I'm about to use Virtex 4, and wonder if this is achievable. All literature seems to indicate that it is, but I'd like hear what others think and perhaps point out where I need to be careful in the design.
I'd be receiving an LVDS clock pair @ 360Mhz, running part of the internal logic at 360. This internal logic includes DSP48 slices (but need to be pipelined in the fabric since I need more than 48-bit 'C' input for adder). Preliminary testing indicates that it can go above
360 with light user intervention.
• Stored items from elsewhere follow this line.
Calculated properties

formula	space group	system	experiment	theory	result
skutterudite LaFe$_{4}$As$_{12}$	-	-	saturation moment per atom 0.0071 μB (filled skutterudite, polycrystal)	r2SCAN	net magnetic moment μ 0.06 μ_B/atom
Rb$_{2}$GeS$_{3}$	C2/m	temperature: 300	-	Boltzmann equation in the hybrid HSE06	mean relative phonon linewidth at 300 K (BTE, HSE06) 8.40 %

Q: What does DFT (PBE) give for gallium orthoborate [No. 167] (on the lattice of InBO3) (remark: without LO-TO splitting)?
A: The highest Γ-point phonon frequency is 1068 cm⁻¹.

Task: estimate the SevenNet-l3i5 (machine-learned potential) result for PdPt₅ intermetallic [No. 187] (remark: without LO-TO splitting).
Answer: highest Γ-point phonon frequency 170 cm⁻¹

First-principles data

optB86b-vdW gives S₂W (space group P6₃/mmc) a V/N of 18 Å³/atom. Experimentally, it has a volume of 17.68 Å³/atom (diffraction).

WC predicts that AgS4Br (space group I41/a) has a formation energy of 0.2 eV per atom.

When LuGG garnet is calculated with hybrid DFT (HSE06), the calculated energy gap is 5.21 eV. Measurements on it find an optical gap of 5.53 eV (295 K, absorption onset). We ran r²SCAN+rVV10 on Hf2Sb3Te (P4/nmm) and found that its ρ is 9.68 g/cm3, its formation energy with respect to competing phases is 129 meV atom⁻¹, its atomization energy per atom is 4.54 eV per atom and its N(E_F) is 0.25 per eV per atom. When h-ditungsten trinitride is calculated with DFT (r2SCAN), the ρ is 11.80 g/cm3, the atomization energy per atom is 6.25 eV per atom and the N(E_F) is 0.371 per eV per atom. We ran r²SCAN+rVV10 on As1 O5 Sb1 (Pnma, no. 62) and found that its average volume per atom is 12.9 Å^3/atom. As measured, As1 O5 Sb1 (P212121) has a volume of 14.04 Å³/atom (diffraction). We ran DFT (r2SCAN) on Ga2 In2 O7 Zn1 (P6₃mc, no. 186) and found that its average volume per atom is 11.6 Å^3/atom. We ran r²SCAN+rVV10 on Pd5Pb4 (P-3m1) and found that its net spin moment is 0.00 Bohr magnetons per atom. We ran an optimally tuned hybrid (PBE-based) on Be2SiO4 (R-3) and found that its calculated E_g^dir − E_g (optimally tuned hybrid) is 0.06 eV, its optimally tuned short-range exact-exchange fraction is 37.6 % and its quadratic spread of the Wannier function used to tune the functional is 0.79 Å². When Au1 Cu4 U1 (F4̄3m, no. 216) is calculated with DFT (r2SCAN), the E_f is -0.14 eV per atom. We ran DFT-PBE on Pd deposited on Rh(100) at 410 K and 0.2 ML/s and found that its E_diff (terrace) is 0.725 eV and its step-edge descent barrier is 0.814 eV. When the (100) surface of Y3ThP4 (Pm-3m) is calculated with DFT (r2SCAN), the r2SCAN molecular adsorption energy of H₂ is -0.12 eV. When H3 N3 Th2 (Cm, no. 8) is calculated with r²SCAN+rVV10, the net spin moment is 0.00 Bohr magnetons per atom. When Ba2InSbO6 (Fm-3m) is calculated with DFT (r2SCAN), the average volume per atom is 14.2 Å^3/atom.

Simulation summary

When hexagonal PuBr<sub>3</sub> in P6<sub>3</sub>/m is calculated with DFT-HSE06, the largest spin moment on one atom is 4.997 μB.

Simulation summary

bare W(110), reaction Mo(NtBu)2(NMe2)2 → Mo(NtBu)2(NMe2)* + NMe2* (Mo(NtBu)2(NMe2)2 = bis(tert-butylimido)bis(dimethylamido)molybdenum) at a full inhibitor layer of trimethoxy(propyl)silane (bound by Si(nPr)(OMe)3 → SiC5H13O2* + CH2O* + ½ H2; 2.0 per nm²), 1.48 nm² cell by r²SCAN+rVV10 (remark: the inhibitors move aside, over an unknown barrier) -> net Bader charge of the reacting W atom at the TS 0.10 e, net Bader charge of the reacting Mo atom at the TS 1.96 e, net Bader charge of the reacting N atom at the TS -1.08 e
Simulation summary

Calculations on zirconium-site vanadium in baddeleyite (zirconia) (defect charge of +1) with r2SCAN (remark: such values missed their lab check, which had only other elements) yield an initial-state chemical shift of the zirconium 3d binding energy for one atom 3.2 Å from the centre of the defect, referenced to the perfect lattice of 0.20 eV, an initial-state chemical shift of the zirconium 3d binding energy for one atom 3.4 Å from the centre of the defect, referenced to the perfect lattice of 0.22 eV, a Zr 3d binding energy shift from the defect-free crystal in the initial-state approximation, for one atom 3.5 Å from the defect centre (lower value of 2 site types at this distance) of 0.07 eV, an initial-state ΔE_B(Zr 3d) w.r.t. perfect crystal (one atom at r = 3.5 Å from defect center, higher-valued of 2 site types at this r) of 0.15 eV, an initial-state Zr 3d core-level binding-energy shift relative to the perfect crystal, averaged over 2 atoms 3.6 Å from the defect center of 0.07 eV and an initial-state chemical shift of the zirconium 3d binding energy for one atom 3.8 Å from the centre of the defect, referenced to the perfect lattice of 0.37 eV.
Calculations on the (Si_Hf + O_i) complex in ordered Hf0.5Zr0.5O2 (Pc, monoclinic) (polar orthorhombic, layer-by-layer Hf/Zr ordering on (001), defect charge 0) with r2SCAN (remark: such values missed their lab check, which had only other elements) yield an initial-state Zr 3d core-level binding-energy shift relative to the perfect crystal, averaged over 2 atoms 3.5 Å from the defect center of -0.12 eV, a Hf 4f binding energy shift from the defect-free crystal in the initial-state approximation, for one atom 3.6 Å from the defect centre (lower value of 2 site types at this distance) of -0.34 eV, an initial-state ΔE_B(Hf 4f) w.r.t. perfect crystal (one atom at r = 3.6 Å from defect center, higher-valued of 2 site types at this r) of -0.04 eV and an initial-state chemical shift of the zirconium 3d binding energy for one atom 3.6 Å from the centre of the defect, referenced to the perfect lattice of 0.21 eV.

With r²SCAN+D3(BJ), we obtain for MoNbS4 (space group Cm) a formation enthalpy of -1.16 eV atom⁻¹.

Calculations on Rh3CoY2B4C2 (space group C222) with r²SCAN yield a volume of 11.9 Å³ per atom.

LaIr₃Ge₂ [P6/mmm, #191]; r2SCAN+rVV10; crystal density: 13.59 g/cm^3; decomposition energy ΔE_d (compound minus competing phases): 8 meV per atom; E_coh: 6.58 eV per atom; DOS at E_F: 0.22 per eV per atom
HfPd₇P₂ [I4/mmm, #139]; r2SCAN; ΔH_f: -0.7 eV per atom
RuGa₁₅Bi₈P₈ [C2, #5], (20-3) surface plane; r2SCAN+rVV10; specific surface energy: 0.7 J m-2
Mg₅Rh₆Sb [Immm, #71]; r2SCAN+rVV10; magnetic moment per atom: 0.0 μB per atom
Ca₂Sn₃O₈ [C2/m, #12]; r2SCAN for the defects, against the other code's G0W0 band edges; p-type Fermi-level pinning energy relative to the G₀W₀ valence band maximum: 2.01 eV; n-type doping limit below the G0W0 CBM: -0.31 eV
Ti2Ge3Si [C2221], (001) surface; r2SCAN; specific surface energy: 1.7 J m-2
AcAu₂Cd₄ [I4/mmm, #139], (100) surface plane; r2SCAN; specific surface energy: 0.7 J m-2
Rb₄SCl₂ [I4₁/amd, #141]; r2SCAN+rVV10; crystal density: 2.87 g/cm^3; decomposition energy ΔE_d (compound minus competing phases): 41 meV per atom; E_coh: 3.08 eV per atom
V₂GaN MAX phase; r2SCAN; mean atomic volume: 12 A^3/atom
Cu₃MgFe₂O₈ [R-3m, #166], (10-14) surface plane; r2SCAN+U+rVV10; specific surface energy: 1.6 J m-2
Ba8La15GaO32 [R-3m], no spin; HSE06; mean atomic volume: 20 A^3/atom
FeSi₂ [Cmce, #64]; G0W0 with the Wannier-Mott model (from r2SCAN) (remark: with the binding by the Wannier-Mott model); calculated E_g^opt (G0W0+BSE): 1.17 eV; lowest direct exciton energy (G0W0+BSE): 1.19 eV [experimental value: band gap = 0.83 eV (β, single crystal, indirect, p-type, extrapolated to 0 K, exciton binding energy of 12.6 meV assumed, optical absorption)]
KCaSb [P4/nmm, #129]; HSE06; calculated smallest direct band-gap energy E_g,dir: 2.34 eV; calculated E_gap with SO coupling: 2.14 eV
orthorhombic BaSi₂; r2SCAN, for its lowest face; surface energy: 0.48 J m-2; surface ionization energy: 3.27 eV
spinel Cu₂GeO₄; r2SCAN+U; incompressibility: 122 GPa
Ta₁₆CdC₈As₇ [P-6m2, #187]; r2SCAN; crystal density: 13.15 g/cm^3; decomposition energy ΔE_d (compound minus competing phases): 58 meV per atom; E_coh: 7.14 eV per atom; DOS at E_F: 0.26 per eV per atom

One thing I'm cautious about is, the rest of logic runs much slower, at 90Mhz. Initially was thinking of using /4 version, but Peter Alfke's post regarding added skews due to loading differences in DCM outputs is making me think about it carefully.For otuput, I'd be using ODDR to multiplex 360 Mhz logic, to send the data out at 360Mhz DDR (so the data can look like 360Mhz 'clock'). Data is LVDS, so is the forwarded LVDS clock pair @ 360Mhz. The receiving device will use both edges of the forwarded 360 Mhz clock to sample the data. Clock to output delay is not good, 3+ ns, but since the clock will be forwarded and will incur effectively the same delay as data (other than IOB-IOB clk skew), as long as I send out 180 deg version of internal 360 clock using ODDR, it should be ok. Not sure what kind of SI issue there will be, however.
I have an option of running it at 180Mhz if 360 is risky. External device will be different. Am I playing too safe by going to 180? Will
360 be a challenge?I'd appreciate feedback.